On Tuesday, the Tencent-run messenger unveils a partnership with Japan’s Line chat app on mobile payments. The tie-up allows Japanese brick-and-mortar merchants with a Line Pay terminal to process WeChat Pay transactions directly. Instead of going through the hassle of currency swaps, a Chinese customer can simply summon the WeChat app and pay by scanning a QR code the retailer presents.
The fresh alliance is hot on the heels of a similar gesture from Tencent’s most serious rival, Alibaba. In September, the Chinese ecommerce giant’s payments affiliate Alipay teamed up with Yahoo Japan in an effort to grab Chinese outbound travelers.
Tencent did not provide information on the number of potential Japanese retailers reached through the scheme when inquired by TechCrunch. But the firm says its setup with Line Pay allows small and medium-sized businesses to adopt mobile payments at relatively low costs because it doesn’t require merchants to purchase QR code scanners.
Both WeChat Pay and Alipay have already been going it alone in Japan over the past few years. WeChat Pay, for instance, claims that it scored a six-fold increase in the number of transactions in Japan between June 2017 and 2018.

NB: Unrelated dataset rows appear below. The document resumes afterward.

With DFT-PBE, we obtain for W4Se7Te in P3m1 a me* of 0.50 m_0.

With optB88-vdW, we obtain for Ge2SSe in Pmn21 a cell volume per atom of 24 A^3/atom.

Calculations on B2 AgLa (+1% equibiaxial strain in (001)) with DFT-r2SCAN yield a calculated E_gap of 0.0 eV. Experiment gives unstrained AgLa (Pm-3m) a band gap of 0 eV (a metal, no gap).

With SevenNet-0 (machine-learned potential), we obtain for TaNi3 in Pmmn (+1.5% uniaxial strain along [001]) a cell volume per atom of 12 A^3/atom. Experimentally, unstrained TaNi3 (Pmmn) has a volume of 12.34 Å³/atom (diffraction).

Calculations on Al4PAs2Sb in Cm with DFT-PBEsol yield an E_f of -0.4 eV per atom.

With DFT-PBE, we obtain for Pd2GaAl3 in Fmm2 (remark: doubtful: it includes the strain energy of another functional's geometry) an E_f of -0.5 eV per atom.

With MACE-MPA-0 (machine-learned potential), we obtain for stannite Cu2HgSiTe4 in I-42m (-1.2% biaxial strain in the (001) plane) a lowest Γ-point phonon frequency excluding acoustic modes (imaginary reported as negative) of 38.75 cm⁻¹.

With PET-OMAD-S (machine-learned potential), we obtain for Mo4AlC3 in P63/mmc (+3% uniaxial strain along [11-20]) a cell volume per atom of 12 A^3/atom.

On the other hand, having an ally with an extensive local reach can help Alibaba and Tencent capitalize on a wave of increasingly sophisticated Chinese tourists.
The partnership with Line “significantly boosts WeChat Pay’s penetration among small and medium-sized retailers and its application in more daily scenarios, rather than serving Chinese people only at traditional tourism hotspots,” says a Tencent spokesperson. “This strategy is in line with an upgraded demand from Chinese people to travel like locals.”
Japan’s appeal to Chinese people is on the rise. During China’s weeklong “Golden Week” national holiday in October, Japan leapfrogged Thailand for the first time to become the most popular destination for Chinese tourists, according to a report from Chinese online travel agency Ctrip. In 2017, the Japan National Tourism Organization recorded a total of 7.36 million Chinese tourists, who made up more than a quarter of all visitors to Japan that year.